TASK OBJECTIVE:
Using the employment agreement excerpt below, answer these questions.
(a) What is the maximum amount the Company will reimburse Executive for legal fees and expenses tied to negotiating and executing the Agreement?
(b) By what date, at the latest, must that reimbursement be made?
(c) When does the Employment Period terminate in the event of Executive's death?

TEXT PROVIDED:
────
Section 6.              Expense Reimbursements.
 
(a)           General.  During the Employment Period, the Company shall reimburse Executive for all reasonable and itemized out-of-pocket expenses incurred by Executive in the ordinary course of the Company’s business, provided such expenses are properly reported to the Company in accordance with its accounting procedures.
 
(b)           Legal Fees.  The Company shall reimburse Executive for the legal fees and expenses that he incurs in connection with the negotiation and execution of the Agreement, but not in an amount in excess of $5,000.  Such reimbursement shall be made within 30 days after submission by Executive of evidence of the incurrence of such expenses, but in no event shall such reimbursement be made later than March 15, 2012.
 
Section 7.              Termination.
 
(a)           General.  The Employment Period and Executive’s employment with the Company may be terminated by either the Board on behalf of the Company or Executive as provided in this Section 7(a).  Upon any termination of employment, Executive shall resign, and shall be deemed to have resigned, from all positions he then holds with the Company and its subsidiaries and affiliates.   Following any termination of Executive’s employment hereunder, all obligations of the Company and the Executive under this Agreement shall terminate except as otherwise expressly provided in this Agreement.
 
(i)           Death and Disability.  The Employment Period and Executive’s employment with the Company shall terminate immediately upon Executive’s death.  In addition, the Company may terminate the Employment Period and Executive’s employment with the Company immediately due to his “Total Disability,” which shall mean a physical or mental disability that prevents or is reasonably expected to prevent the performance by Executive of his duties hereunder for a continuous period of 90 days or longer or for 120 days or more in any 12-month period.
────
STUDY MATERIAL:
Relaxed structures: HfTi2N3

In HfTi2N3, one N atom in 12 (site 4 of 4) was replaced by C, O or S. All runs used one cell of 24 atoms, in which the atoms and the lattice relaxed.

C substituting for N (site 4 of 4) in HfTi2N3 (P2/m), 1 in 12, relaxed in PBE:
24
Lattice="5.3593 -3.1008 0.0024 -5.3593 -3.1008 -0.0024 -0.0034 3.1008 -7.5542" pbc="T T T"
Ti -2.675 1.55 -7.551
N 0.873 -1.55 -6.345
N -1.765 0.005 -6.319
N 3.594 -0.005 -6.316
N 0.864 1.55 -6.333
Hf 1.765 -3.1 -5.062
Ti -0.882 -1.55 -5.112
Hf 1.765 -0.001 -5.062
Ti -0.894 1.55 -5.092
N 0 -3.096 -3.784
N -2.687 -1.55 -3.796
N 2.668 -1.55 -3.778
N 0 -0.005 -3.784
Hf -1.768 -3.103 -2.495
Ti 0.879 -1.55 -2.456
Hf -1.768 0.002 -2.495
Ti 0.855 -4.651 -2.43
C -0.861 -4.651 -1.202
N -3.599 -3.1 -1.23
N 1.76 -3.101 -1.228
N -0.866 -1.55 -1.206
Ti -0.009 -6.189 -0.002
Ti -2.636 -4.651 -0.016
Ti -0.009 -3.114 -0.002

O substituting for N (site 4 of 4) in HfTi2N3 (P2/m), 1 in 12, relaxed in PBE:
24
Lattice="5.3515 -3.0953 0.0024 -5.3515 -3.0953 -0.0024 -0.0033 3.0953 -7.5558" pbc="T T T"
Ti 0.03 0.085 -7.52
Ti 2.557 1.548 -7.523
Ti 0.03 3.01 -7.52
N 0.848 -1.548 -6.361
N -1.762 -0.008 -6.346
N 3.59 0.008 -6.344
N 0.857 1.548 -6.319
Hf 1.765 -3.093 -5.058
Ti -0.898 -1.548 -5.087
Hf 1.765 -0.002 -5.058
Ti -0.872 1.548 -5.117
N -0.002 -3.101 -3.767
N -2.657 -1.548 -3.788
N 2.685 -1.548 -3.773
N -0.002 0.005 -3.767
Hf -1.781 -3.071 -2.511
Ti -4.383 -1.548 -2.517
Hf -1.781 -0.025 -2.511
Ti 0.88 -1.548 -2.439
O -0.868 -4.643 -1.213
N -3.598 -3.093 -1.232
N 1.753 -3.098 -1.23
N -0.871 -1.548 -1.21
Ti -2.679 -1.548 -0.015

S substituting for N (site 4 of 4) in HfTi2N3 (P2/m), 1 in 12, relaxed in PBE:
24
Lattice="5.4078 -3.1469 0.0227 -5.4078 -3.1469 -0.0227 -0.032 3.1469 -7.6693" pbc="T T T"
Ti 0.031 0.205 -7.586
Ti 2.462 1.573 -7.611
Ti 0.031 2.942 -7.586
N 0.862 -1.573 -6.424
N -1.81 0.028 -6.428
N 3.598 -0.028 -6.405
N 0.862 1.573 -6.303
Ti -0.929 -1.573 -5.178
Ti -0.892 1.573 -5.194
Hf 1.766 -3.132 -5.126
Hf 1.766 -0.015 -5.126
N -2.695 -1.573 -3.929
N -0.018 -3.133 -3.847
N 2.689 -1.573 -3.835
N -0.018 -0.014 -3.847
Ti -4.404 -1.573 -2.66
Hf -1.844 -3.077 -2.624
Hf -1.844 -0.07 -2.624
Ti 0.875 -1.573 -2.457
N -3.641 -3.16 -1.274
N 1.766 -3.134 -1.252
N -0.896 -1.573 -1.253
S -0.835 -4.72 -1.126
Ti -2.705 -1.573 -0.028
────
TASK OUTPUT:
(a) The maximum is $5,000.
(b) It must be made no later than March 15, 2012.
(c) It terminates immediately upon Executive's death.